I rise!

Today is the greatest day of the Christian year! Rowan Williams recently said that the death and resurrection of Jesus is the centre point of all human history. That’s quite a day!

 

And as if that wasn’t enough, today I want to say that what we celebrate right now is not only Jesus’ overcoming of death and suffering and guilt and pain – but the possibility that we too will overcome these things and rise again. I truly believe that Easter is not only about the resurrection of Jesus – but it’s about the resurrection of all of us. The good news is that his rising brings promise and hope for you and me too. Saint Paul said that if Christ is not risen our faith is in vain. But today we affirm – we shout from the roof tops – that Christ is risen – and that there is a reason to be alive!!
+++
**TASK TO CARRY OUT**
In the Easter sermon, who is cited as saying that Jesus' death and resurrection are the central point of all human history?
+++
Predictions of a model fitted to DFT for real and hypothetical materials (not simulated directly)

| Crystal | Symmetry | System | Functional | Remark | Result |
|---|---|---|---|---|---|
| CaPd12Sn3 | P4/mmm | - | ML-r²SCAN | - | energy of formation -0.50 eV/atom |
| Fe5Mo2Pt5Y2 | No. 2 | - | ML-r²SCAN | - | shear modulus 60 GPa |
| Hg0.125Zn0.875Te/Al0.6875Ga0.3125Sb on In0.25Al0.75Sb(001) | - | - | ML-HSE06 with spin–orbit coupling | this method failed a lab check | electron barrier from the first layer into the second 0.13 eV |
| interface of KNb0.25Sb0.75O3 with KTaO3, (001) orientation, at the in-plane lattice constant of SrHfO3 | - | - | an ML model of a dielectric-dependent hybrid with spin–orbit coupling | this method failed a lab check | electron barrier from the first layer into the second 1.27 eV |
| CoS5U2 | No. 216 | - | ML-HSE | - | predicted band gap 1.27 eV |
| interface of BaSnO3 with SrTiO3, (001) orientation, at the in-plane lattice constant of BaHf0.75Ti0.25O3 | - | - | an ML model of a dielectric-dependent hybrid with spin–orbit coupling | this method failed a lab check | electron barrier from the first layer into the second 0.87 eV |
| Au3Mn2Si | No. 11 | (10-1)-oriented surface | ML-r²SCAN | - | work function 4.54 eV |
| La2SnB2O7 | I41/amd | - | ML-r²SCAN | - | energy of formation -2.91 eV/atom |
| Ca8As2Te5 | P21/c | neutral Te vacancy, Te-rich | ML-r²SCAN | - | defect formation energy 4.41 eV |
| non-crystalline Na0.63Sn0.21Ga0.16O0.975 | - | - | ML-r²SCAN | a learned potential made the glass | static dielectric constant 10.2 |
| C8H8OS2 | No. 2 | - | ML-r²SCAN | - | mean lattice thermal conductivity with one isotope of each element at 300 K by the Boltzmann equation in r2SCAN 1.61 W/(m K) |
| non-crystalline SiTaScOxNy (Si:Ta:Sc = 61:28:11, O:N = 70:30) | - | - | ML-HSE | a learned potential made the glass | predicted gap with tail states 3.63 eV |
+++
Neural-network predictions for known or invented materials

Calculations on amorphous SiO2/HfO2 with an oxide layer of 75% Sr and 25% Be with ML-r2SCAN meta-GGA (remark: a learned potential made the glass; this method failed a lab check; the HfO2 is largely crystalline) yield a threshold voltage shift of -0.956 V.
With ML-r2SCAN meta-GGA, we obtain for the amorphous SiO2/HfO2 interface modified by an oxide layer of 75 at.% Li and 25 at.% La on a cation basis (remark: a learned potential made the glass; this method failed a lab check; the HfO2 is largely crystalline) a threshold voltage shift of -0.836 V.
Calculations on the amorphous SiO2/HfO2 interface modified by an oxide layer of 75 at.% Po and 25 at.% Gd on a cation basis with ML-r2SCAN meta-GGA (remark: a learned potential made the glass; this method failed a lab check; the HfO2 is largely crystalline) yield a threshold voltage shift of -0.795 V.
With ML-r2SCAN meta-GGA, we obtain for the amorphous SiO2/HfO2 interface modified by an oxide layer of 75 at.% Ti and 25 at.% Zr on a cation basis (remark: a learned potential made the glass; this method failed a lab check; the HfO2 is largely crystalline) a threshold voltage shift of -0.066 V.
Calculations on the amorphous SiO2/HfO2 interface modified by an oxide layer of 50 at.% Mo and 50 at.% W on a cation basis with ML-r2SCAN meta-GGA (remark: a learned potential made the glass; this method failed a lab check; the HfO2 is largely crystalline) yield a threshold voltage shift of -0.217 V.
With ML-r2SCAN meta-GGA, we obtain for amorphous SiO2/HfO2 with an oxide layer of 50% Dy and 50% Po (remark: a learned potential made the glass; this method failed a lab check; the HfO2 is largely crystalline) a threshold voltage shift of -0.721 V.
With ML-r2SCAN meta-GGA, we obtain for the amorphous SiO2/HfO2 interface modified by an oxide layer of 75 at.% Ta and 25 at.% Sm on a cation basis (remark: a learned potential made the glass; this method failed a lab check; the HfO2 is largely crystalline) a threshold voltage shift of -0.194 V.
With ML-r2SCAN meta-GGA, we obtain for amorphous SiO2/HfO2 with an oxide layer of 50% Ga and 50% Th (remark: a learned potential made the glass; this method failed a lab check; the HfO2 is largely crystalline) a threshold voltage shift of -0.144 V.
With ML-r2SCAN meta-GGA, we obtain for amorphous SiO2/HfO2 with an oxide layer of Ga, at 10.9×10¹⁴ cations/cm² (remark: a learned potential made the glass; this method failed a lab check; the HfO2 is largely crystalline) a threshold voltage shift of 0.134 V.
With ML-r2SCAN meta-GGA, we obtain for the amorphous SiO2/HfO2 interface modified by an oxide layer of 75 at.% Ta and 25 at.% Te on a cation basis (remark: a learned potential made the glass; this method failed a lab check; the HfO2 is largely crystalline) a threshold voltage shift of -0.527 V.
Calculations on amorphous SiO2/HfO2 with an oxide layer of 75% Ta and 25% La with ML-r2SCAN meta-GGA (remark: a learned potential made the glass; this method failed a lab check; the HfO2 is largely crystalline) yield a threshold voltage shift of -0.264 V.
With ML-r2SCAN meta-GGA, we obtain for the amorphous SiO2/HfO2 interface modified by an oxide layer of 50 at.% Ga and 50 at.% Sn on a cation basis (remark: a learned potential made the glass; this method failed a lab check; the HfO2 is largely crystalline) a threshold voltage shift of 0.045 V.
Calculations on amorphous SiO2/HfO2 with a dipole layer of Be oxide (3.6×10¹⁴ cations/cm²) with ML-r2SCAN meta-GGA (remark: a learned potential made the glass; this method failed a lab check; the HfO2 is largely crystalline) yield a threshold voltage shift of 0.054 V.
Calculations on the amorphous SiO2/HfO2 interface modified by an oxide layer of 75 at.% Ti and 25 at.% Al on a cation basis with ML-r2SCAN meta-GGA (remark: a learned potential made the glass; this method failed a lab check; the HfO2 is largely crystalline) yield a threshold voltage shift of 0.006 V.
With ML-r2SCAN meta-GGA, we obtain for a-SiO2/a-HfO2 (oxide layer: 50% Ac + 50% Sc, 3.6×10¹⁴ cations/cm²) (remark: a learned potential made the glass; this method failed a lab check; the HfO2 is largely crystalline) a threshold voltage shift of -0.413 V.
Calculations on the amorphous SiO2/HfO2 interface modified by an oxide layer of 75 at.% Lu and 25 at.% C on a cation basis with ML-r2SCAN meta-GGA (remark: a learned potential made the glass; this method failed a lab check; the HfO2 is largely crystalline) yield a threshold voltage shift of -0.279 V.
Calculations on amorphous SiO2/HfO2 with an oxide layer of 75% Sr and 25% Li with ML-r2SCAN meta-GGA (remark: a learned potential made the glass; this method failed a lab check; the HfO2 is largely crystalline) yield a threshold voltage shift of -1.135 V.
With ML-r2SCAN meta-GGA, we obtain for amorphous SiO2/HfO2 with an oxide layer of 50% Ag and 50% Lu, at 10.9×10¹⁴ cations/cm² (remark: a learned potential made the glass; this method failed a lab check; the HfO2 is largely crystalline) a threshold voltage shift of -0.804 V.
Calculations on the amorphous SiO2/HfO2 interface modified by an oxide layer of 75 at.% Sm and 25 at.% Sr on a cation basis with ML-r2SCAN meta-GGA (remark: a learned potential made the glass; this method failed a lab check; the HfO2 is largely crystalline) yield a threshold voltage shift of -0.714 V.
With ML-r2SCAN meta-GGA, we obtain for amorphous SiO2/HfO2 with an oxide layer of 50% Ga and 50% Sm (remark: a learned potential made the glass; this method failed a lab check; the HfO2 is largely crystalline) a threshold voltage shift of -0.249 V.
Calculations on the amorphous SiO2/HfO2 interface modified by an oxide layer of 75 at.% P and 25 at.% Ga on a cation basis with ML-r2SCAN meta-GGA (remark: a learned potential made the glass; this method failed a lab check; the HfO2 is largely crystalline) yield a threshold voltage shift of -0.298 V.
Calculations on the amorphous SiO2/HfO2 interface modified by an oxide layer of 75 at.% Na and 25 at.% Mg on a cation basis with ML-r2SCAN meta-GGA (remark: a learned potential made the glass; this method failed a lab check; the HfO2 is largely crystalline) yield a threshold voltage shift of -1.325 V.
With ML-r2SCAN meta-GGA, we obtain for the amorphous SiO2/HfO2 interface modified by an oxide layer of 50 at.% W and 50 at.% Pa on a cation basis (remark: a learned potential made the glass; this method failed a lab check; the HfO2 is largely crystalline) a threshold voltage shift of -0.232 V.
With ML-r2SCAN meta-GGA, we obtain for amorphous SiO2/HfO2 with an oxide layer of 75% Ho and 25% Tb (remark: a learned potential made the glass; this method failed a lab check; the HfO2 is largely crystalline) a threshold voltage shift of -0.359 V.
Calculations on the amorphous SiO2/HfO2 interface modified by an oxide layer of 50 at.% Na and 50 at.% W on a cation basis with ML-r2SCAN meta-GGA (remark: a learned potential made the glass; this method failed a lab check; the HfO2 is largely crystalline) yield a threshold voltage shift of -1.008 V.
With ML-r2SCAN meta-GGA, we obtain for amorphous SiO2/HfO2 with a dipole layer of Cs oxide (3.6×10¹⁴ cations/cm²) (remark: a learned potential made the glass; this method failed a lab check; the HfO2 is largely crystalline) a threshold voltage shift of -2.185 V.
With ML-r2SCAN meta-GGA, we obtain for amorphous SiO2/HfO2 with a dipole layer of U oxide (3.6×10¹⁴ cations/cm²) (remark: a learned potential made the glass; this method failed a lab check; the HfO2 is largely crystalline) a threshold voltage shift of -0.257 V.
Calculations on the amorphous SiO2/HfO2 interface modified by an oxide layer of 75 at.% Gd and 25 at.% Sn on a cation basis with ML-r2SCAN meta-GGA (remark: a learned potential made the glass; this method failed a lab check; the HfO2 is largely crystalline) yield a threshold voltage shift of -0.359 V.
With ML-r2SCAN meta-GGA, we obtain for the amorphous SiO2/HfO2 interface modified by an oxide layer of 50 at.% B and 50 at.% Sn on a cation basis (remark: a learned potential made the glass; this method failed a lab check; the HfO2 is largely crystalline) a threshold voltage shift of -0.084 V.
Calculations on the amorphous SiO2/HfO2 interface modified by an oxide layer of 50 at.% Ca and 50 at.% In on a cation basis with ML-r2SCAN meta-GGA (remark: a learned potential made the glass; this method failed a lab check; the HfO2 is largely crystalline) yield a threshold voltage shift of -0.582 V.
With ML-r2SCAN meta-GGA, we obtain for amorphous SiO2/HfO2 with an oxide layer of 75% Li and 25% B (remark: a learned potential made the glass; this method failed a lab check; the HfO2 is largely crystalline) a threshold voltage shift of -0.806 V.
+++
**SOLUTION TO THIS EXERCISE**
Rowan Williams